As I drug my weary body through the house, exhausted from not only the previous twelve hour shift, but also first trimester fatigue, I thought about the fact that today was Mother’s Day. I realized with disappointment that today would be the fourth Mother’s Day in a row that I worked as a nurse rather than spent at home as a mom.
I gazed down at my right wrist, and there rested the dainty, new bracelet my husband had purchased for me on this occasion. It was his gift to me as a token of appreciation for being a mother to his children, and I smiled at the thought. He was sweet, and I could imagine no other parenting partner I would desire to join me in this journey.
I carried my eldest daughter from the couch where she had fallen asleep to the bed where she could be more comfortable, and as I tucked her inside the covers I slipped in too along beside her. The warmth of the comforter felt good on my bare legs, and my heart felt warm also inside my chest. My spirit was elevated as usual by my affections for her, and I lightly traced my finger along the curve of her jaw. So perfect.

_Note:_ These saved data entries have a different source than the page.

AM05 gives rock-salt NbC in Fm-3m (biaxially strained by +1.6% in the (111) plane, cell otherwise fixed) a near-Fermi-level density of states (DOS, window half-width ≈ 0.2 eV) of 0.378 states/eV per atom, a mean magnitude of the group velocity on the Fermi surface of 7.821 10⁵ m/s, a Drude ħω_p (rms average over x, y and z) of 7.328 eV, an intraband plasma frequency ωp (E ∥ ab) of 7.277 eV, a ħω_p,c of 7.427 eV and a direction-averaged ρλ of 7.270 10⁻¹⁶ Ω m².

DFT-PBE gives gamma-TiAl (ε_[110] = -0.8%, uniaxial) a near-Fermi-level density of states (DOS, window half-width ≈ 0.2 eV) of 0.898 states/eV per atom and a mean magnitude of the group velocity on the Fermi surface of 3.702 10⁵ m/s.

DFT (LDA) predicts that breithauptite (NiSb) in P63/mmc (+3% uniaxial strain along [0001], other dimensions held) has a near-Fermi-level density of states (DOS, window half-width ≈ 0.2 eV) of 0.468 states/eV per atom, a mean magnitude of the group velocity on the Fermi surface of 6.555 10⁵ m/s, a strain-induced change in total energy of 9.126 meV per atom and an applied uniaxial stress (σ > 0 for tension) of 5.929 GPa.

DFT (LDA) predicts that face-centered cubic Ti (biaxially strained by +1.6% in the (111) plane) has a near-Fermi-level density of states (DOS, window half-width ≈ 0.2 eV) of 1.706 states/eV per atom, a mean magnitude of the group velocity on the Fermi surface of 3.492 10⁵ m/s, a Drude ħω_p (rms average over x, y and z) of 5.948 eV, an intraband plasma frequency ωp (E ∥ ab) of 5.989 eV, a ħω_p,c of 5.865 eV and a direction-averaged ρλ of 5.352 10⁻¹⁶ Ω m². Measurements on unstrained Ti (P63/mmc) find a plasma energy of 2.52 eV (Drude fit by eye to infrared optical constants).

DFT-PBEsol gives CsCl-type ScRu a near-Fermi-level density of states (DOS, window half-width ≈ 0.2 eV) of 0.958 states/eV per atom, a mean magnitude of the group velocity on the Fermi surface of 5.121 10⁵ m/s, a Hill-averaged shear modulus GH of 57.44 GPa, an aggregate Young's modulus Y (VRH) of 153.6 GPa, a second-order elastic constant C11 of 257.2 GPa and a second-order elastic constant C12 of 106.9 GPa. As measured, it has a Young's modulus of 155 GPa (B2).

LDA (VWN) gives SnP3 in R-3m a near-Fermi-level density of states (DOS, window half-width ≈ 0.2 eV) of 0.235 states/eV per atom.

rev-vdW-DF2 predicts that C15 ZrW2 (biaxially strained by +1% in the (110) plane, cell otherwise fixed) has a near-Fermi-level density of states (DOS, window half-width ≈ 0.2 eV) of 0.471 states/eV per atom.

DFT-PBEsol gives Cu3Au-type ZrIr3 (biaxially strained by -1.5% in the (001) plane) a near-Fermi-level density of states (DOS, window half-width ≈ 0.2 eV) of 0.639 states/eV per atom, a mean magnitude of the group velocity on the Fermi surface of 5.509 10⁵ m/s, a Drude ħω_p (rms average over x, y and z) of 6.362 eV, an intraband plasma frequency ωp (E ∥ ab) of 6.435 eV, a ħω_p,c of 6.215 eV and a direction-averaged ρλ of 7.803 10⁻¹⁶ Ω m².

Simulation summary

| Crystal | Space group | System | Theory | Remark | Result |
|---|---|---|---|---|---|
| orthorhombic TaMoO4 | Cmmm | (100) surface, 6.9 Å thick film | DFT-PBEsol | - | workfunction 4.5 eV |
| trigonal Pt2Ge | P31m | - | DFT-HSE06 | - | density of states N(E) averaged over approximately EF ± 0.4 eV 0.179 states/eV per atom |
| Y5Ru4Ga | P4/mmm | (110) surface, 9.6 Å film | WC | doubtful: it includes the strain energy of another functional's geometry | surface energy per unit area 1.7 J m-2 |
| tetragonal CaGa2Al2 | P4/nmm | (100) surface, 8.6 Å thick film | r²SCAN+rVV10 | - | calculated band gap 0.0 eV |
| tetragonal NbIr4Al5 | P4/mmm | (101) surface, 8.7 Å thick film | DFT-HSE06 | doubtful: it includes the strain energy of another functional's geometry | surface energy per unit area 2.9 J m-2 |
| Ta4NbW11 | P-4m2 | neutral W vacancy (site 3 of 7), 32-atom cell | DFT-r2SCAN | - | mean radial displacement of the defect's first coordination shell (positive outward) -0.028 angstrom; maximum change in position of a host atom 0.117 angstrom |
| orthorhombic Ti5NbAl6 | Immm | neutral point defect V_Al (next to 4 Al, 1 Nb and 7 Ti), supercell of 36 atoms | DFT-r2SCAN | - | mean radial displacement of the defect's first coordination shell (positive outward) 0.006 angstrom; maximum change in position of a host atom 0.028 angstrom |
| orthorhombic GdSeO3Cl | Pnma | - | BEEF-vdW | - | maximum local spin moment 6.758 μB |
| orthorhombic CuAgP2Se2 | Pmc21 | - | WC | - | density of states N(E) averaged over approximately EF ± 0.4 eV 0.192 states/eV per atom |
| trigonal Hf2Zr3N4 | P-3m1 | (10-10) surface, 8.3 Å thick film | DFT-PBEsol | - | workfunction 3.7 eV |
| monoclinic Sn4Ge6S2Te5Se3 | Pm | - | MACE-MPA-0 (machine-learned potential) | - | formation energy per atom -0.2 eV per atom |
| trigonal HfTi2SiC4 | P3m1 | - | r²SCAN+rVV10 | - | electron effective mass 0.66 mₑ |
| monoclinic ordered Mg2.5Zn0.5In | C2/m | neutral point defect Zn_In, supercell of 32 atoms | DFT-r2SCAN | - | mean radial displacement of the defect's first coordination shell (positive outward) -0.060 angstrom; maximum change in position of a host atom 0.098 angstrom |
| orthorhombic CrIr | Cmmm | (100) surface, 5.7 Å thick film | DFT-r2SCAN | doubtful | density of states N(E) averaged over approximately EF ± 0.2 eV 0.784 states/eV per atom; spin polarisation in the vicinity of the Fermi level -4.92 %; maximum local spin moment 3.151 μB |
| tetragonal EuAu2Ge2 | I4/mmm | - | DFT-HSE06 | doubtful: it includes the strain energy of another functional's geometry | formation energy per atom -0.5 eV per atom |
| tetragonal ordered Hf0.2Ti0.8N | I4/mmm | point defect Zr_Hf, site fraction 1/5 | TM | doubtful: it includes the strain energy of another functional's geometry | ΔE_sub 0.3 eV |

MACE-MPA-0 (machine-learned potential) run on Ba3HfTi2O9 in Cm, -2.25% (001) biaxial strain, out-of-plane dimension fixed finished: total energy per atom referenced to zero strain = 13.77 meV per atom, average in-plane stress (tensile positive) = -7.509 GPa
GGA-PBEsol run on HfWTi2O8 in Pm, +0.5% biaxial strain in the (001) plane finished: lattice parameter a = 4.744 Å, b-axis length = 3.008 Å, cell length c = 9.372 Å, volumetric mass density = 7.277 g cm⁻³, mean distance to the closest neighbouring atom = 1.967 Å, shortest center-to-vertex distance in the Ti coordination polyhedron = 1.922 Å
PBE+D3(BJ) run on NbSSe in R3m, using the MoSSe cell parameters finished: D(E) averaged from about 0.2 eV below to about 0.2 eV above EF = 0.818 states/eV per atom, ⟨vF⟩ = 2.588 10⁵ m/s
GGA-PBE run on bismuth antimonate in Cmmm, +1.6% [010] uniaxial strain finished: min. optical phonon freq. at Γ (imag. as negative) = 79.66 cm⁻¹, ε∞ (isotropic average) = 6.382
r²SCAN run on SnTe in P63/mmc finished: computed lowest direct bandgap = 0.500 eV; vs observed: SnTe (NaCl type, Fm-3m): band gap = 0.18 eV (300 K)
GGA-PBEsol run on In2Al5As7 in I-4m2, +1.5% (110) biaxial strain finished: computed band gap = 0.87 eV
r²SCAN run on Ga5AlN6 in R3 finished: harmonic average of the effective mass of holes over crystal directions = 0.498 m0
r²SCAN+rVV10 run on Ni5Au7AgSb3 in Amm2 (remark: doubtful: it includes the strain energy of another functional's geometry) finished: ΔEf = 0.15 eV atom⁻¹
Calculated properties

## Hf5FeSn3 (space group P63/mcm)
DFT-r2SCAN results
abs(m_spin) on Fe (SOC): 2.22 μ_B
net μ_spin (SOC): 1.19 μB per formula unit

- α-cristobalite SiO2(101) surface with 4.9 single silanol groups per nm², band of the bend of OH bonded to Si (mixed with the Si-O stretch of OH bonded to Si; the lower in wavenumber of 2 such; 3 modes per cell) at the reacting site before the step O-H* + Si(nPr)Cl3 → O-Si(nPr)Cl2* + HCl, 1.6 nm² surface cell: r2SCAN+rVV10 relative contribution of the named vibration to the band 64 %
- unpassivated Si(100) reconstructed into asymmetric dimers with p(2×2) periodicity, band of the antisymmetric deformation of CH3 bonded to N (mixed with the antisymmetric deformation of CH3 bonded to C; scissor of CH2 bonded to C and N; 10 modes per cell) at the reacting site after the step Hf(NEtMe)4 → Hf(NEtMe)3* + NEtMe*, 1.2 nm² surface cell: r2SCAN+rVV10 (remark: the product may have lower forms) relative contribution of the named vibration to the band 54 %
- β-Si3N4(0001) with surface densities of 6.0 nm⁻² for NH2 and 6.0 nm⁻² for NH, band of the rock of CH3 bonded to C (mixed with the C-C stretch of CH2 bonded to C and Si; C-C stretch of CH3 bonded to C; the lower in wavenumber of 2 such; one mode per cell) at the reacting site after the step N-H* + Si(nPr)Cl3 → N-Si(nPr)Cl2* + HCl, 1.5 nm² surface cell: r2SCAN+rVV10 (remark: the product may have lower forms) relative contribution of the named vibration to the band 36 %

the gas-phase dissociative ionization e⁻ + HfF(OH)3 → Hf(OH)3 + F⁺ + 2 e⁻
functional: PBE0-D3(BJ)//ωB97X-D3(BJ)
remark: not checked against measurements
thermochemical threshold at 0 K: 24.19 eV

I prayed for her as I gazed at her sleeping face, and I thanked God for the opportunity to be her mom here on this earth. In motherhood you worried about your children when you left their side, but I once again reminded myself that she didn’t just belong to me. She belonged to the Lord; I just got to watch her here for Him. That was my gift.
I thought these same thoughts again moments later as I prayed for my spouse. I didn’t worry for our children alone. He worried right along with me, and when decisions needed to be made for our family I could count on him completely. And while he also didn’t belong solely to me, he was my partner and companion in this life. He was also my gift.
I concluded my sober, silent walk-through before leaving for work at my youngest daughter’s head of bed. Her tiny features pointed upward to heaven as she drew deep, restful breaths. I prayed protection, and I prayed for health, but mostly I gave thanksgiving. Thanksgiving for my little gift.
I walked away from my babies on Mother’s Day morning realizing that I chose to work every Mother’s Day, most holidays, and other days of celebration so that I could be afforded the opportunity to be a mother present with my children more often on the other days. Today was the day my motherhood was celebrated, but I reveled in that feeling all the other 364 days.
I looked back down at the lovely, silver bangle on my wrist, and I smiled at that gift. It was wonderful. But more than any outward offering of jewelry or flowers I was most supremely blessed with the role I held in this life. I had been given the gift of motherhood. Another present of life grew in my womb even now, and that was the kind of thing I celebrated.
My growing baby inside me, my beautiful sleeping daughters, and my gracious husband were my true gifts in this life, and on this day. They were the reason I rejoiced today, and I could take that along to work with me. So although I remained exhausted in body, I was renewed in spirit. I was a Mother, and that was the best gift of all to me.